Spring’s warming breath lingers as her mother turns over the flowerbeds. The coming months will bring marigolds and zinnias. The tulips, geraniums, and cosmos will be beautiful. But the little girl cries for the pansies because spring is here. The season of pansies is over.
Her older brother, loving and perhaps a bit distraught, creates a bouquet. Furry, deep-purple faces. Bright yellow throats. A sprinkle of dainty pink and blue violas. He folds them into a paper towel and presses them carefully among the pages of the 1950s World Book Encyclopedia.
Curiosity replaces the girl’s tears. It’s a salve somehow, knowing the pansies aren’t gone. Knowing they rest in the safety of the old pages.
The same girl, plus three decades, is a mother now. Her kids go to school with yours. She’s tired this February morning as the clock flicks to 8:24 and she drives steadily toward Melrose Street, knowing they’ll be one of the last cars.
Still, past her quickening heartbeat, she’s had just enough coffee to awaken her curiosity.

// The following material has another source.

With DFT-PBEsol, we obtain for CoGeTi in P-62m, hexagonal (+0.75% (0001) biaxial strain) a magnetic moment of 0.0 μB/atom.

In the lab, CeGa2 (P6/mmm) shows a saturation moment per atom of 0.4667 μB. Calculations on CeGa2 in P6/mmm, hexagonal with DFT-PBEsol yield a magnetic moment of 0.2 μB/atom.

Simulation summary

W on In's site near the interface of amorphous Al2O3 on bixbyite In2O3(001) (3.7 Å into the bixbyite In2O3 from interface 1) was studied in HSE (remark: one site in one model; shallow levels aren't counted), where its most stable charge state for E_F at the bixbyite In2O3 VBM equals 3 e and its lowest-energy charge state when the Fermi level lies at the conduction band edge of bixbyite In2O3 equals 2 e.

She marvels at the cycles of dishes, dirt, and daily life. How the evenings are brighter now. How there’s only one child in diapers. How Walmart gave them extra apples but rotten oranges. She melts at sounds from the backseat, where two kids read life into Elephant and Piggie. She cowers a little at the upcoming Egypt project, the two dozen cupcakes she promised, and the prospect of e-days yet untaught.

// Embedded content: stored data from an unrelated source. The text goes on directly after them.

Simulation summary

DFT-LDA predicts that the Cd(In) defect (site 2 of 3) in In3GaTe4 (P3m1, no. 156) (doped with 16.7% cadmium) (remark: doubtful) has a cell spin magnetic moment of 0.001 μB and a largest atomic spin magnetic moment of 0.000 μB.
DFT-LDA predicts that a neutral I vacancy (site 2 of 2) in TaCl2I2 (Immm) (30-atom cell) has a cell spin magnetic moment of 0.995 μB and a largest atomic spin magnetic moment of 0.214 μB.
DFT-LDA predicts that the Va(In)^{0} defect in InGaSeTe (R3m, no. 160) (28-atom supercell, +1% in-plane biaxial strain, (0001)-oriented in the ordered crystal's frame) (remark: doubtful) has a cell spin magnetic moment of 0.003 μB and a largest atomic spin magnetic moment of 0.001 μB.
DFT (PBEsol) predicts that the Ga(Si) defect (site 1 of 2) in SnGe2Si3N8 (C2, no. 5) (1/6 substitution) has a cell spin magnetic moment of 0.998 μB and a largest atomic spin magnetic moment of 0.144 μB.
r2SCAN+D4 gives the F(i)^{0} defect in MgZnO2 (R-3m, no. 166) (calculated in a cell of 28 atoms) a cell spin magnetic moment of 1 μB and a largest atomic spin magnetic moment of 0.449 μB.
r2SCAN+rVV10 gives a neutral N vacancy in AlN (F-43m) (54-atom cell) a cell spin magnetic moment of 1 μB and a largest atomic spin magnetic moment of 0.016 μB.
PBE+D3 predicts that the Va(Cd)^{0} defect in hexagonal H2CdO2 (calculated in a cell of 30 atoms) has a cell spin magnetic moment of 2 μB and a largest atomic spin magnetic moment of 0.278 μB.
DFT (PBEsol) predicts that the N(O) defect (6-fold site) in A-type Y2O3 (P-3m1, no. 164) (doped with 16.7% nitrogen) has a cell spin magnetic moment of 1 μB and a largest atomic spin magnetic moment of 0.699 μB.
PBE+D3(BJ) predicts that N substituting for S (next to 3 Hf) in HfSnS4 (P-3m1) (1 in 16) (remark: doubtful) has a cell spin magnetic moment of 0.422 μB and a largest atomic spin magnetic moment of 0.098 μB.
DFT (PBEsol) gives the C(N) defect (site 1 of 8) in Sn3Ge3N8 (Pm, no. 6) (doped with 6.25% carbon) a cell spin magnetic moment of 1 μB and a largest atomic spin magnetic moment of 0.356 μB.
rev-vdW-DF2 predicts that a neutral C vacancy (site 1 of 2) in C (R-3m) (36-atom cell) (remark: doubtful: the moment doesn't fit the electron count, so bands are partly filled on this k-mesh) has a cell spin magnetic moment of 1.509 μB and a largest atomic spin magnetic moment of 0.230 μB.
DFT (PBEsol) gives the Nb(Hf) defect in HfTiO4 (I-4m2, no. 119) (1/5 substitution) (remark: doubtful) a cell spin magnetic moment of 0.117 μB and a largest atomic spin magnetic moment of 0.024 μB.
revPBE+D3 predicts that the Pb(Al) defect (next to 1 Al and 3 Te) in a sheet of Al2TeSe (1/18 substitution) (remark: doubtful: the moment doesn't fit the electron count, so bands are partly filled on this k-mesh) has a cell spin magnetic moment of 0.500 μB and a largest atomic spin magnetic moment of 0.063 μB.
DFT (PBEsol) predicts that the B(Si) defect (site 1 of 2) in HfSnSi2O8 (I-4m2, no. 119) (1/6 substitution) has a cell spin magnetic moment of 1 μB and a largest atomic spin magnetic moment of 0.157 μB.
PBE+rVV10L gives Sb substituting for Ti in tetragonal PbTiO3 (P4mm) (under +2% of biaxial strain in the (001) plane, 1 in 8) (remark: doubtful) a cell spin magnetic moment of 0.111 μB and a largest atomic spin magnetic moment of 0.033 μB.
r2SCAN meta-GGA predicts that the C(N) defect (site 5 of 8) in In3Ga2Al3N8 (Pm, no. 6) (doped with 6.25% carbon) (remark: doubtful: two programs disagree under PBEsol) has a cell spin magnetic moment of 0.997 μB.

She drops the children at school — in fact, she hardly stops before they burst from the van like eager popcorn kernels.
Now down from five children to one, she drives slowly around the Redeemer campus, sipping coffee. Tiny leaves poke through the grass of the Hawthorne Grounds, a path that will bloom with white and gold. Can you see the daffodils? The brave beginnings of tulips, dahlias, and gladioli?
The equinox is coming, and she knows it. The bulbs know it, too.
“We are created to live rhythmically in the rhythms of creation,” Eugene Peterson says, speaking of our cycles of days, weeks, and months. “But we are also composed of rhythms. Physiologically, we live out rhythms of pulse and breath. Our hearts beat subtly, circulating our blood through our bodies in impulses of 60 or 80 or 100 times a minute. We are embedded in time, but time is also embedded in us.”
A daffodil knows to wait well. The ground warms and the bulb unfolds elegant leaves. Powerful and delicate blooms emerge. Bright yellow petals reach for the sunshine.
Does a daffodil feel sad when it’s time to fade away? Or does it welcome winter, snuggling into the cold earth to rest? Does it ever fear the frost? Or does it contentedly relish its moment of glory while anticipating new days of being fully alive to the world?
Daffodils will come again, and daffodils will fade. The summer sun will scorch the ground, and the bee balm will dance. Chrysanthemums will thrive in autumn, and we’ll plant winter pansies. The children will grow and have children of their own. There will be seasons of rain, seasons of darkness, seasons of triumph, and seasons of quiet. There will be seasons of life, death, surety, waiting, disappointment, rest, and delight. Seasons will mix and merge in contradiction, where we feel the weight of sin and glory. Joy and sorrow. Gratitude and exhaustion.
Driven by the family’s need for more fruit, more milk, more Pirate’s Booty and Cheez-its – the grown-girl-now-mom pauses in the Harris Teeter parking lot and tilts her cup back, catching the last drips of cooled coffee.
While nature has its evergreens, other plants bloom for a day or an hour. Some return on their own. Others need us to choose them each year. Summer is always around the corner, and there will be winter again. Spring isn’t a picture of the dead coming alive: it's the dormant. The wonder of those faithfully living in their season, embracing God’s promises of glory, adventure, and rest.
The pressed pansies are lost, but she treasures the memory: the love of her brother and the reminder that pansies will come again.